Presenter here! I’m happy to answer any questions about Mesos that weren’t covered in the video.
Thanks, this was a really cool talk! It clarified a lot of stuff about Mesos for me.
The Mesos paper (in section 3.6) says:
… to deal with scheduler failures, Mesos allows a
framework to register multiple schedulers such that when
one fails, another one is notified by the Mesos master to
take over. Frameworks must use their own mechanisms
to share state between their schedulers.
I’m very curious about this, but I’ve never been able to find any documentation / more info on it. Any chance you have any links to more info / know where I should be looking?
Sure! I don’t think the feature exists with the exact API you’ve described, although that’s possible for Mesos 1.0 based on discussions I’ve had with Mesos core committers.
Instead, here’s what you’d do: first, use a leader election system, like Curator’s LeaderSelector + Zookeeper, etcd, or Hazelcast. Once a leader is elected, it can create its Scheduler instance, whose FrameworkInfo must have an existing FrameworkID and failover_timeout set . Then, when it starts, it’ll forcibly take over for the given FrameworkID.
In our system, we use Curator to do leader election and store the FrameworkID. First, we check if the FrameworkID has been set at a predetermined ZooKeeper path. If not, you’ll be assigned a new FrameworkID on startup (and then you can store it for subsequent runs). It may also be possible to simply choose a FrameworkID directly rather than a letting it be generated and choosing the ZooKeeper path; I haven’t tried.
interesting, thanks for the clarification!
(sidenote, I wish this sort of thing were more clearly documented. In general the one gripe I’ve had trying to learn about Mesos is that documentation is hard to find)
In the Q&A you address how persistent offers will allow durable enough storage for backing systems like HDFS that can handle their own placement & recovery from lost nodes. Is there a persistent storage solution for running a database such as Postgres inside Mesos? I checked out the ticket in JIRA but it sounds like that work is specific to HDFS/Riak style requirements.
That ticket will work equally well for any persistent database on Mesos, be it Riak or Postgres. The trick is that the ticket is just providing a primitive: the ability to stay on the same machine over crashes and restarts.
Once this exists, then we’ll be able to write a framework that handles issues like helping clients to discover where Postgres is running, to automatically configure replication and read slaves, and to automatically migrate databases between hosts.

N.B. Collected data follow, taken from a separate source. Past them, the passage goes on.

Crystal	Space group	Functional	Aggregate shear-wave velocity VS [km/s]	ΘD (elastic) [K]
triclinic SnGeSi2O8	P1	SevenNet-0 (machine-learned potential)	2.488	315.5
Ru4Co3NiAl8	I4/mmm	PET-OMat-S (machine-learned potential)	4.018	568.9
Sc3AlGe2Se2	I4/mmm	DFT (r2SCAN)	3.232	390.0
orthorhombic Cu6FeMnSc8	Fmmm	PET-OMat-S (machine-learned potential)	2.560	332.1
Zn2ZrTi2SnO10	Cm	rigid-ion Morse (force field)	3.845	551.6
orthorhombic PbSnPd4	Pmn21	PET-MAD-S 1.6 (machine-learned potential)	1.357	176.4
Zr2Ti2Fe2As3	Amm2	DFT (PBEsol)	3.264	440.4
monoclinic PtHfCa4O8	P2/m	MACE-MPA-0 (machine-learned potential)	3.145	442.5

With r2SCAN+U, we obtain for SrCeEuNbO<sub>6</sub> [P-1, triclinic] a formation energy of -3.40 eV atom⁻¹.
With r2SCAN+rVV10, we obtain for OsClF3 [P-1] a m<sub>e</sub>* at 9° from a of 1.7 mₑ and an electron mass 19° off the [111] direction of 7.2 mₑ.
Calculations on Ba<sub>2</sub>ScPuO<sub>6</sub> [Fm-3m, cubic] with HSE06 yield a computed E<sub>g</sub> (direct) of 2.70 eV.
With r2SCAN shifted to the HSE06 gap, we obtain for Ac<sub>4</sub>PdO<sub>7</sub> [C2/m, monoclinic] a n<sub>∞</sub> of 2.12, an ε<sub>∞</sub> of 4.51, an index of refraction at 589 nm of 2.21, an optical birefringence (λ → ∞) of 0.178, a birefringence Δn at 589 nm of 0.267 and a direct absorption edge (α = 1 μm⁻¹) of 2.29 eV.
Calculations on TiRuSb [Pnma] with r2SCAN yield an avg. Bader charge (Ti) of 1.35 e, an avg. Bader charge (Ru) of -0.87 e and an avg. Bader charge (Sb) of -0.48 e.
With r2SCAN, we obtain for Sc<sub>3</sub>Au<sub>4</sub>Ge<sub>2</sub>Si<sub>2</sub> [Immm, orthorhombic] a Sc-3d N(E<sub>F</sub>) per eV per Sc atom of 0.44, an Au-5d N(E<sub>F</sub>) per eV per Au atom of 0.063, a Ge-4s N(E<sub>F</sub>) per eV per Ge atom of 0.008, a Ge-4p N(E<sub>F</sub>) per eV per Ge atom of 0.071 and a Si-3p N(E<sub>F</sub>) per eV per Si atom of 0.18.
Calculations on Y<sub>2</sub>PdZn [P4/mmm, tetragonal] with r2SCAN yield a 400–700 nm absorption cross section per volume of a sphere in water in the small-particle limit of 26 μm²/μm³ and a 700–1350 nm absorption cross section per volume of a sphere in water in the small-particle limit of 8.1 μm²/μm³.
Calculations on C<sub>22</sub>H<sub>34</sub>Cu<sub>2</sub>I<sub>2</sub>O<sub>4</sub>S<sub>4</sub> [C2/m, monoclinic] with r2SCAN+rVV10 yield a shortest H–C bond length of 1.09 Å, a NN C–C separation of 1.39 Å, a shortest C–O bond length of 1.42 Å, a shortest C–S bond length of 1.82 Å, a shortest Cu–S bond length of 2.27 Å and a shortest Cu–I bond length of 2.66 Å.
With HSE06, we obtain for TbTmS<sub>4</sub> [Cm, monoclinic] (remark: 4f levels left out) a computed bandgap energy of 2.82 eV.
With HSE06, we obtain for Tb(SO<sub>4</sub>)(OH) [P2<sub>1</sub>/c, monoclinic] (remark: 4f levels left out) a computed E<sub>g</sub> (direct) of 7.57 eV.
With r2SCAN, we obtain for Mn2CrGeS6 [R3] a 15 component of the elastic stiffness tensor in Voigt notation of -2.1 GPa.
With r2SCAN, we obtain for Ba<sub>4</sub>LaRu<sub>3</sub>O<sub>12</sub> [C2/m, monoclinic] a compression modulus of 109 GPa.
According to vdW-DF2, N2 adsorbed on bare Rh(111) (coverage 1.01 per nm², intact) has a shortest bond from adsorbate N to surface Rh of 2.00 Å.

Simulation summary

Compound & Symmetry & Case & Functional & Remark & Result \\
\hline
MgCu$_2$GeTe$_4$ & I-42m & Nd on the Cu site & r²SCAN+rVV10 with HSE06 band edges & further charges may be stable & unpaired electrons outside 4f shells (charge +2) 0.00; unpaired electrons outside 4f shells (charge +1) 1; unpaired electrons outside 4f shells (charge 0) 0.00 \\
In$_2$Ba$_4$Te$_2$Se$_5$ & P4/mbm & Nd on the In site & r²SCAN+rVV10 with HSE06 band edges & further charges may be stable & unpaired electrons outside 4f shells (charge +1) 1; unpaired electrons outside 4f shells (charge 0) 0.00 \\
NdTlS$_2$ & R-3m & Nd self-interstitial & r²SCAN+rVV10 with HSE06 band edges & - & unpaired electrons outside 4f shells (charge +3) 0.00; unpaired electrons outside 4f shells (charge +2) 1; unpaired electrons outside 4f shells (charge 0) 1; unpaired electrons outside 4f shells (charge -1) 0.00; unpaired electrons outside 4f shells (charge -2) 1 \\
ε-MoO$_3$ & - & Ho on the Mo site & r²SCAN+rVV10 with HSE06 band edges & - & unpaired electrons outside 4f shells (charge +3) 2; unpaired electrons outside 4f shells (charge +2) 1; unpaired electrons outside 4f shells (charge +1) 0.00; unpaired electrons outside 4f shells (charge 0) 1; unpaired electrons outside 4f shells (charge -1) 0.00; unpaired electrons outside 4f shells (charge -3) 0.00 \\
ErKO$_2$ & R-3m & vacancy on the Er sublattice & r²SCAN with HSE06 band edges & - & unpaired electrons outside 4f shells (charge -2) 1; unpaired electrons outside 4f shells (charge -3) 0.00 \\
TmOI & P4/nmm & vacancy on the Tm sublattice & r²SCAN+rVV10 with HSE06 band edges & further charges may be stable & unpaired electrons outside 4f shells (charge -2) 1; unpaired electrons outside 4f shells (charge -3) 0.00 \\
K3MnCrO8 & R3m & Pr on K's site, site 3a at 0 0 0 & r²SCAN with HSE06 band edges & further charges may be stable & unpaired electrons outside 4f shells (charge +2) 0.00; unpaired electrons outside 4f shells (charge +1) 1 \\
PbNaB$_5$O$_9$ & P2$_1$/c & Dy on the Na site & r²SCAN with HSE06 band edges & further charges may be stable & unpaired electrons outside 4f shells (charge +2) 0.00; unpaired electrons outside 4f shells (charge +1) 1; unpaired electrons outside 4f shells (charge 0) 0.00 \\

I see, makes sense. So for apps that don’t have the ability to handle their own replication the storage issues should be solved with a different tool? I’ve looked but it doesn’t look like there are any widely accepted options. Ceph RBD looks like it might do the job but I haven’t read much about it being used in production.
That’s correct. Although, you probably shouldn’t be using distributed data stores without a real replication model, lest you discover the problems with replica divergence and availability the hard way.